My Parents' Experiences as Polish Slave Laborers in Nazi Germany and Displaced Persons after the War
Wednesday, June 15, 2016
Reading at the Holocaust Educators Conference at Lynchburg College
Holocaust Educators Conference at Lynchburg College
I'll be reading poems and some prose pieces from my new book Echoes of Tattered Tongues about my family's experiences as Displaced Persons in Germany and refugees in America.
I love talking to students and teachers about my parents. If you ever want me to visit a class just drop me a line. (The Georgia Holocaust Commission gave me an award for talking to high school students in Georgia.)

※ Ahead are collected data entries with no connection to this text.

First-principles data

crystal  symmetry  system  method  calculated VBM–CBM gap [eV]  experimental value
berlinite (AlPO4)  P3121  -  DFT-PBEsol  5.66  AlPO4 (phase not stated): optical gap = 8.1 eV
ordered Hf₀.₂₅Ti₀.₇₅O₂  #71  -  DFT-HSE06  3.54  -
NbTaNa₂O₆  #146  +0.5% uniaxial strain along [0001]  HSE06@PBE  4.58  -
Sn₂Cu₃Ni₃  #6  at 10 GPa  DFT-PBE  0.00  -
GaInSSe  #156  +3.6% biaxial strain in the (0001) plane, other dimensions held  HSE06@PBE  0.28  -
HgCs₂F₄  #139  -  GLLB-SC  4.32  -
ordered Hf₀.₂₅Zr₀.₇₅O₂  #21  +3% biaxial strain in the (100) plane  HSE06@PBE  6.04  -
Ge2VBiS5  P3m1  at 6 GPa  DFT (LDA)  0.00  -
Ga2SeS  P-6m2  -  GW (G0W0@PBE)  2.05  -
Ti₂C  #227  +3% biaxial strain in the (001) plane, other dimensions held  DFT-r2SCAN  0.00  -
Ga₄TeSe₂S  #156  P3m1 order with 12% unlike pairs  HSE06@PBE  1.05  -
ZnMg₂CdS₃Se  #8  +1.2% biaxial strain in the (001) plane  PBE0@PBE  3.67  -
PbAs2S4  Pnma  -2.25% uniaxial strain along [001], other dimensions held  HSE06@PBE  1.32  -
Pb₂MgS₂Se  #44  +0.5% biaxial strain in the (100) plane  DFT-PBEsol  0.63  -
TiSc₂PbO₆  #155  -  DFT (LDA)  1.39  -
Ca2AuN  Fm-3m  at 10 GPa  HSE06@PBE  0.91  -
NbW₃S₈  #187  -  DFT-r2SCAN  0.00  -
ordered W₀.₅Mo₀.₅O₃  #103  at 2.5 GPa  HSE06@PBE  2.51  -
Cd₄Mg₃O₇  #160  -  PBE+D3  0.00  -
GaInS₃  #148  +1.5% uniaxial strain along [0001]  r²SCAN+D3(BJ)  1.02  unstrained GaInS3 (P61): band gap = 2.73 eV (imaging spectroscopic ellipsometry)
Ti₄CN₃  #65  +2% biaxial strain in the (001) plane, other dimensions held  DFT (LDA)  0.00  -
InAlSb2  P-4m2  -  GW (G0W0@PBE)  1.10  -
Sn₄Ta₃Zr₃  #38  -  rev-vdW-DF2  0.00  -
wurtzite GaN  #186  +3% biaxial strain in the (0001) plane  GW (G0W0@PBE)  2.04  unstrained GaN (wurtzite, P63mc): band gap = 3.45 eV (298 K)
Na₄SbTaAs₄  #23  -  HSEsol  1.71  -
ordered WS₀.₅Se₁.₅  #187  -  HSEsol  0.96  -
GaTlS₂  -  sheet  HSE06@PBE  2.14  -
InLiPCl  #160  -  HSE06@PBE  1.65  -
willemite-II Si₃N₄  -  -2.4% biaxial strain in the (111) plane  PBE0@PBE  6.17  unstrained Si3N4 (amorphous): band gap = 5.0 eV (approximate value)
MoSeTe  #156  +1.5% biaxial strain in the (0001) plane, other dimensions held  PBE+D3(BJ)  0.41  -
Al₂Ga₃InN₆  #8  +2% biaxial strain in the (001) plane, other dimensions held  DFT-PBE  1.48  -
WO₃  #221  -1.5% uniaxial strain along [001]  HSE06@PBE  2.14  WO3 (P21/c): band gap = 2.7 eV (n-type)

The first poem I'll read is Refugees.
REFUGEES
We came with heavy suitcases
made from wooden boards by brothers
we left behind, came from Buchenwald
and Katowice and before that
Lvov, our mother's true home,
came with our tongues
in tatters, our teeth in our pockets,
hugging only ourselves, our bodies
stiff like frightened ostriches.
We were the children in ragged wool
who shuffled in line to eat or pray
or beg anyone for charity.
Remembering the air and the trees,
the sky above the Polish fields,
we dreamt only of the lives waiting
for us in Chicago and St. Louis
and Superior, Wisconsin
like pennies
in our mouths.
(The conference is being conducted by the Holocaust Educators Foundation of Central Virginia.)